The narrative of He Done Her Wrong centers on a young country man who falls in love with a barroom singer. A jealous villain tricks the couple and takes the singer to New York. After a chain of humorous occurrences (presented primarily as slapstick comedy) the protagonist is reunited with his love and discovers that he is the son of a rich industrialist. While the protagonist and his love settle down and raise a family, the villain is cornered by the angry fathers of five women with whom he has fathered children, ultimately driven into a life of unhappiness.
He Done Her Wrong follows Milt Gross’ earlier comic strip style illustration. The characters are generally cartoonish, and the male characters in particular often have large protruding noses, emblematic of Gross’ comical approach to drawing. Gross’ characteristic artwork precedes other similar cartoonish styles, such as that of Harvey Kurtzman of MAD Magazine.

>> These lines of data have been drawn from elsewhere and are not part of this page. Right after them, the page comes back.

Relaxed crystal structures

Mg2Nb2VO8 (C2/c), relaxed in r2SCAN+U:
{"group": "C2/c", "cell": {"a": 18.98, "b": 5.96, "c": 5.142, "beta": 90.92}, "sites": [["Mg", "8f", 0.229, 0.1406, 0.2526], ["Nb", "8f", 0.1162, 0.3319, 0.7522], ["V", "4e", 0, 0.1429, 0.25], ["O", "8f", 0.0597, 0.1251, 0.9087], ["O", "8f", 0.0711, 0.3891, 0.4151], ["O", "8f", 0.1876, 0.3965, 0.0412], ["O", "8f", 0.1908, 0.1453, 0.6133]]}

BaZnV2O7 (P21/c), relaxed in r2SCAN+U:
{"group": "P2_1/c", "cell": {"a": 5.566, "b": 15.182, "c": 8.768, "beta": 122.33}, "sites": [["Ba", "4e", 0.0676, 0.2161, 0.3532], ["Zn", "4e", 0.0734, 0.5495, 0.8669], ["V", "4e", 0.4158, 0.0634, 0.2138], ["V", "4e", 0.4172, 0.6322, 0.6667], ["O", "4e", 0.218, 0.142, 0.7106], ["O", "4e", 0.2228, 0.5535, 0.1306], ["O", "4e", 0.2385, 0.0533, 0.3213], ["O", "4e", 0.2691, 0.7153, 0.5229], ["O", "4e", 0.2988, 0.6368, 0.8081], ["O", "4e", 0.3125, 0.5265, 0.5585], ["O", "4e", 0.35, 0.1619, 0.1207]]}

NaMgVO4 (Cmcm), relaxed in r2SCAN+U:
{"group": "Cmcm", "cell": {"a": 5.608, "b": 8.779, "c": 6.748}, "sites": [["Na", "4c", 0, 0.3169, 0.25], ["Mg", "4a", 0, 0, 0], ["V", "4c", 0, 0.6559, 0.25], ["O", "8f", 0, 0.2271, 0.5537], ["O", "8g", 0.2469, 0.0397, 0.25]]}

NaMgVO4 (Pnma), relaxed in r2SCAN+U:
{"group": "Pnma", "cell": {"a": 9.374, "b": 6.726, "c": 5.232}, "sites": [["Na", "4c", 0.3534, 0.25, 0.9861], ["Mg", "4a", 0, 0, 0], ["V", "4c", 0.1807, 0.25, 0.4771], ["O", "4c", 0.1196, 0.25, 0.7901], ["O", "4c", 0.3665, 0.25, 0.4379], ["O", "8d", 0.1149, 0.0524, 0.319]]}

SrZnV2O7 (P21/c), relaxed in r2SCAN+U:
{"group": "P2_1/c", "cell": {"a": 5.616, "b": 14.444, "c": 8.599, "beta": 122.87}, "sites": [["Sr", "4e", 0.0375, 0.2203, 0.3566], ["Zn", "4e", 0.0556, 0.5434, 0.8507], ["V", "4e", 0.4205, 0.0752, 0.2183], ["V", "4e", 0.4045, 0.6288, 0.6521], ["O", "4e", 0.2328, 0.1424, 0.7296], ["O", "4e", 0.2202, 0.5586, 0.1233], ["O", "4e", 0.2308, 0.0682, 0.3195], ["O", "4e", 0.2273, 0.7118, 0.498], ["O", "4e", 0.288, 0.6319, 0.7962], ["O", "4e", 0.3051, 0.5151, 0.5502], ["O", "4e", 0.3822, 0.1779, 0.1254]]}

Thematically, He Done Her Wrong is a mixture of different comedic elements, evoking the zany silent film antics of Charlie Chaplin (Gross had previously collaborated with Chaplin on the 1928 film, The Circus), the physical comedy of popular slapstick routines, as well as the exaggerated emotionality and melodrama of an adventure film. Despite the implication of the book’s lengthy subtitle – “…Not a Word In It – No Music Too” – Gross doesn’t refrain from using words entirely, occasionally inserting single words for comedic effect or clarity. The phrase “No Music Too” also calls to mind the silent films of the period (referencing the piano accompaniment typical of these films).
The layout of panels in He Done Her Wrong appears generally standard, but Gross employs several creative framing techniques. Characters occasionally venture beyond the edges of a panel, and some pages feature action sequences in motion within the page, guiding the reader’s eye along a determined path. The narrative elements of the book are somewhat unusual as well. Gross often utilizes picture balloons to advance the plot in a more specific fashion than illustrations alone could. He also occasionally makes use of rebus, conveying information without quite relying entirely on either pictures or words.
Though He Done Her Wrong did not become a major hit when it was published, it is now considered a significant early work in long-form comics. Gross wrote it partially as a response to the wordless woodcut novels of the time, (such as those of Lynd Ward or Frans Masereel) lampooning the high-artistic style and intentionally ambiguous messages of these wordless novels and presenting a traditional narrative in a similar format. Despite this, He Done Her Wrong still contains hints of the tense drama present in Ward’s novels.
Gross's wordless novel notably influenced later comics works in important ways. His simplistic art style in He Done Her Wrong, while perhaps not as striking as the contemporary woodcut works that influenced it, nonetheless succeeds in producing recognizable characters without identifying them by name. Additionally, despite its length (nearly 300 pages), the action unfolds at a satisfying rate. Later comics works, especially graphic novels, often rely heavily on specific orientation of panels to achieve a desired effect or style of reading, a technique which is visible in the fluid and progressive layout of He Done Her Wrong. Gross also displays an impressive understanding of narrative progress, with each illustration following the last in a concise but comprehensible manner, avoiding long stretches of narrative time between panels, which could risk losing the reader’s attention or understanding. Notably, Osamu Tezuka who is considered to be Japan's "God of Comics", was highly influenced by He Done Her Wrong when developing his own cinematic style of comics storytelling, especially in the frequent use of silent panels.
He Done Her Wrong can be viewed along with Gross's other works as a valuable contribution to Jewish popular literature. Though lacking the Yiddish-inflected dialogue that made Gross famous in his comic strips, his self-described "Great American Novel" still draws heavily from Gross's particular brand of comedy, strongly rooted in the Yiddish tradition.